UK contraction less than thought

construction workers
Construction fell less than expected, boosting the economy

The rate of contraction of the UK economy in the three months from April to June has been reduced again.

Gross domestic product (GDP) fell by 0.6% compared with the previous quarter, better than the previous estimate of a 0.7% contraction.

The latest improvement came mostly from the manufacturing and construction sectors of the economy.

It suggests that the UK may see more signs of recovery, and possibly even growth, in the third quarter.

The original estimate produced had indicated a contraction of 0.8%.

GDP graph

The Office for National Statistics figures showed manufacturing fell 0.1% in the second quarter, which was half the amount previously estimated.

The rate of decline in construction was 0.8% instead of 2.2%, the ONS said.

Savings rise

ONS data also showed that people are saving more of their incomes than at any time in the past five years.

The household savings rate rose to 5.6% in the second quarter from 3.9% from the previous three months, its highest since 2003.

Stephanie Flanders
Stephanie Flanders, BBC economics editor

Coupled with other, more recent evidence, the GDP data adds to the view that the economy started growing again in the summer.

But the end of the recession does not necessarily spell a strong recovery. In fact, it reminds us that the economy could be battling headwinds for some time to come.

The rise in the household saving rate is a necessary - and welcome - adjustment. But obviously, that extra saving is money that isn't being spent in the shops.

There are also still only limited signs that the Bank of England's £175bn quantitative easing policy is reaching the broader economy. The Bank's preferred measure of the money supply rose by just 0.2% in August.

The BBC's economics editor Stephanie Flanders said that although this was a necessary and welcome adjustment, given the levels of personal debt seen in recent years, it could affect the strength of any recovery.

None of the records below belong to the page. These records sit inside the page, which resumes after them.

compound; symmetry; theory; predicted absorption onset relative to the band gap [eV]
triclinic C₁₈Cl₁₀BrFNNiS₁₀; P1; ML-r2SCAN+rVV10 shifted to the HSE06 gap; 0.058
rhombohedral Ga₇Sc₃Ca₂O₁₇; R3̄; ML-r2SCAN shifted to the HSE06 gap; 0.104
monoclinic ScThRb₃AsS₁₀; Pc; ML-r2SCAN+rVV10 shifted to the HSE06 gap; 0.190
Rb2LaUTe4; P2/m; ML-r2SCAN+rVV10 shifted to the HSE06 gap; 0.060
monoclinic CoNi₂F₆; P2₁/c; ML-r2SCAN+U shifted to the HSE06 gap; 0.356
LiVI3; C2/m; ML-r2SCAN+U shifted to the HSE06 gap; 0.190
monoclinic Au₂IBr; C2/c; ML-r2SCAN+rVV10 shifted to the HSE06 gap; 0.370
orthorhombic Pb₂SnS₃; Immm; ML-r2SCAN+rVV10 shifted to the HSE06 gap; 0.166
LiTlTe; P4/nmm; ML-r2SCAN+rVV10 shifted to the HSE06 gap; 0.465
rhombohedral HfY₃Tl₃Se₈; R3̄m; ML-r2SCAN shifted to the HSE06 gap; 1.103
monoclinic BaFr₄Si₃O₉; C2; ML-r2SCAN shifted to the HSE06 gap; 0.795
orthorhombic HfCO₄; P2₁2₁2₁; ML-r2SCAN shifted to the HSE06 gap; 0.115
orthorhombic NiC₆N₂H₄I₂; Pmc2₁; ML-r2SCAN+rVV10 shifted to the HSE06 gap; 0.265
triclinic Na₂As₅O₃S₂C₂N₂F₉; P1̄; ML-r2SCAN+rVV10 shifted to the HSE06 gap; 0.070
trigonal Nb₃SBr₆Cl; P3m1; ML-r2SCAN+rVV10 shifted to the HSE06 gap; 0.007
triclinic TaFeCu₂O₆; P1; ML-r2SCAN+U shifted to the HSE06 gap; 0.103
monoclinic TcSr₂F₈; C2/m; ML-r2SCAN shifted to the HSE06 gap; 0.925
K2CdCO4; I-4; ML-r2SCAN shifted to the HSE06 gap; 0.797
monoclinic Ba₄NiC₄N₈F₂; P2₁/c; ML-r2SCAN shifted to the HSE06 gap; 0.156
tetragonal EuSr₃Cl₈; I4/mmm; ML-r2SCAN+rVV10 shifted to the HSE06 gap; 0.458
K2LiScBr6; P21/c; ML-r2SCAN+rVV10 shifted to the HSE06 gap; 0.076
tetragonal SnCo₂Hf₂Te; P4̄m2; ML-r2SCAN+rVV10 shifted to the HSE06 gap; 0.403
orthorhombic Ta₂TiUO₁₀; Pbcm; ML-r2SCAN shifted to the HSE06 gap; 0.195
tetragonal EuCs₂Cl₄; I4/mmm; ML-r2SCAN shifted to the HSE06 gap + SOC; 0.178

"Obviously, that extra saving is money that isn't being spent in the shops," she said.

Recovery hopes

Several other countries, including Germany and Japan, emerged from recession in the second quarter.

Chancellor Alistair Darling suggested this week that the UK was approaching the end of its recession.

"Germany, France and Japan are showing signs of growth. Many independent forecasters now believe the UK too is coming out of recession," Mr Darling said on Monday.

"I think it is too early to say so with total confidence. But I stick with my Budget prediction that, as long as we continue to support the economy, recovery will be underway in the UK by the turn of the year," he said at the Labour Party conference in Brighton.

The year-on-year decline in GDP remained at 5.5%. It was revised from a fall of 5.6% last month.

Economists had expected the annual rate of decline to rise to a 5.4% contraction.

'Slow recovery'

"There is some good news in the mass of UK data released today, but generally the figures highlight the fragility of the economic recovery," said Vicky Redwood, an economist at Capital Economics.

"It still looks likely to be a long, slow recovery."

Separately, the CBI employers' body said in its distributive trades survey that UK retail sales rose unexpectedly in September.

The survey's respondents were also optimistic that sales would continue to increase next month.

QE progress

The official data comes as the Bank of England met economists from the City to discuss its policy of adding money into the economy is working - known as quantitative easing (QE).

The Bank initially had the authority to create up to £150bn on the balance sheet and surprised many by increasing the amount by another £25bn in August.

"I think it's great that the Bank is doing this," said Colin Ellis, a former senior economist at the Bank who attended the meeting, told the BBC.

Mr Ellis declined to discuss the details of the meeting.

"There are massive uncertainties over QE still, but it was very useful for me to understand the Bank's thinking on this."

"I went in quite sceptical about QE, and that view hasn't changed," he added.